Tips Applying for Non Executive Director Jobs
There is an increasing trend for non-executive director (NED) positions as companies and large organisations seek to appoint talented people to executive boards with specific industry knowledge or skills expertise without having to pay a substantial remuneration package for a conventional ‘internal’ CEO or executive board position. This allows greater flexibility and for companies to benefit from specialist expertise, strategic input and decision-making at board meetings rather than making a long-term permanent appointment.
Making NED Appointments
Non-executive directors tend to have an input at board-level meetings or at key stakeholder events, typically 1-2 days per month or on a quarterly basis. NED appointments usually last 2-3 years and directly support boardroom activities rather than day-to-day decision-making. Usually, non-executive directors are not affiliated to the existing company as they need to provide objective / impartial ‘external’ (independent) decision-making advice and top-level expertise.
Growth in NED Opportunities
This trend leads to a greater number of opportunities for executives to broaden experience and get involved with other companies, different industry sectors and gain increased exposure in the boardroom. Obviously, NED positions carry very different expectations and breaking into the NED community can be extremely difficult as executives need to be performing right at the top level. They also usually require enough wider industry-recognition or influential contacts to make an impression and be considered for NED roles. Below, we look at requirements to improve chances of being shortlisted for non-executive director positions. There are even dedicated websites specialising in finding Non-Executive Director Job Opportunities – www.nonexecutivedirectors.com is a typical website (link has been disabled).
High Expectations for NED Roles
Roles are often unadvertised and focus more on the individual in terms of what they can bring to an organisation going forward. This includes substantial experience and top-level credentials in leadership, strategy and consultancy combined with an exceptional track record. Experience may be varied, with industry-specific knowledge or skills gained from a different sector to bring in fresh ideas / innovative (new) ways of doing things. NEDs are normally visionary in approach as well as being established board members who understand board processes and communicate effectively. NEDs also understand how to manage complex negotiations and directly influence key stakeholders when making strategic decisions.
Writing a Non-Executive Director CV
A Non-Executive Director CV differs from a more conventional executive resume as it is based on conveying a proven track record rather than focusing on specific achievements. Throughout, resumes must convey a strong sense of achievement, proven track record and top-level skills likely to give an edge in the boardroom. Alternatively, the CV is structured slightly differently to take into account how executives can benefit organisations in NED roles.

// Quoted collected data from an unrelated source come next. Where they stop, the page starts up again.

First-principles data

Compound  Space group  Case  Functional  Remark  Result
Co-Pd-Ni compound Co2Pd2Ni5  C2/m, #12  -  r²SCAN  -  density of states within about 0.4 eV of the Fermi level 0.972 states/eV per atom; spin polarisation near the Fermi level -73.33 %; shear modulus (Hill average) 79.42 GPa; Young's modulus (Hill average) 210.8 GPa; largest spin moment on one atom 2.113 μB; Poisson's ratio (Hill average) 0.327
barium palladium nitride BaPdN  P4_2/mmc, #131  neutral missing nitrogen atom (VN), 24 atoms per supercell  r2SCAN+SOC  -  density of states within about 0.4 eV of the Fermi level 0.520 states/eV per atom
A15 Mo3Pt  Pm-3n, #223  gallium dopant on a molybdenum site (GaMo), sublattice concentration 1/24  GGA-PBEsol  -  density of states within about 0.4 eV of the Fermi level 0.958 states/eV per atom
Fe6IrGa  R-3m  Hg substituting for Ga, 1 in 4  GGA-PBEsol  -  density of states within about 0.4 eV of the Fermi level 0.844 states/eV per atom; spin polarisation near the Fermi level -18.90 %; net spin moment of the cell 60.37 μB; largest spin moment on one atom 2.571 μB
yttrium zinc nitride Y4ZnN3  P6_3/mmc, #194  -  BEEF-vdW  -  density of states within about 0.4 eV of the Fermi level 0.436 states/eV per atom
Mg-Ga-Sn compound Mg14GaSn  P-6m2, #187  neutral missing magnesium atom (VMg) (next to 2 Ga and 10 Mg), 32 atoms per supercell  GGA-PBEsol  -  density of states within about 0.4 eV of the Fermi level 0.424 states/eV per atom
MgZn4  C2/m  Ga substituting for Zn (site 1 of 2), 1 in 24  DFT-LDA  doubtful  density of states within about 0.4 eV of the Fermi level 0.296 states/eV per atom
Ti-Ag-Au compound Ti4Ag3Au3  Cmmm, #65  -  GGA-PBEsol  -  density of states within about 0.4 eV of the Fermi level 0.982 states/eV per atom; spin polarisation near the Fermi level 10.22 %; largest spin moment on one atom 0.468 μB
Zr2Si  I4/mcm  Ti substituting for Si, 1 in 8  HSE03  -  density of states within about 0.4 eV of the Fermi level 0.619 states/eV per atom
TiMo5Al2  R-3m  -  GGA-PBEsol  -  density of states within about 0.4 eV of the Fermi level 1.111 states/eV per atom
titanium platinum telluride TiPtTe4  P-3m1, #164  -  r2SCAN+SOC  -  density of states within about 0.4 eV of the Fermi level 0.472 states/eV per atom
Sc-Ta-Fe compound ScTaFe4  F-43m, #216  neutral tantalum-on-scandium antisite (TaSc), 24 atoms per supercell  GGA-PBEsol  -  density of states within about 0.4 eV of the Fermi level 1.041 states/eV per atom; spin polarisation near the Fermi level -12.33 %; net spin moment of the cell 23.63 μB; largest spin moment on one atom 1.721 μB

There is a need to show a wider sphere of influence through board-level positions, mentioning career history (summarising employers and progression) and highlighting existing NED positions. There is also an emphasis on professional memberships and strong career development through executive leadership programmes, relevant courses and accreditation for instance. The non-executive director CV may be shorter (one page). However, if looking to break into the NED community some additional detail about most recent roles may be included to demonstrate clear credentials for targeting NED positions.
Networking for NED Roles
As previously mentioned, many such roles are not formally advertised. This makes it important to build a strong career track record over time, generate industry contacts and network with likeminded people. Often NED opportunities arise through personal recommendation, influential contacts, knowing someone who is capable of performing in the role or identifying someone who can bring something different to an executive board position. So, maintaining contacts, engaging with different people, attending industry events, joining associations and gaining professional memberships (accreditation) often helps with the networking process that can lead to being shortlisted for interview selection.
Targeting NED Positions: Conclusion
Non-executive director roles are becoming increasingly important and offer viable opportunities for employment. They tend not to be advertised and are only offered to people with pre-existing boardroom experience, specialist skills expertise or have exceptional leadership talent. NED roles also tend to be post-experience by securing the services of people who have been there and done it, having proved themselves over an extended period of time. High expectations of non-executive directors can mean NED roles can be difficult to secure without a wider industry presence, track record or outstanding leadership credentials. These characteristics and qualities are required when making business-critical strategic decisions or developing a long-term strategic roadmap shaping the future direction of entire organisations.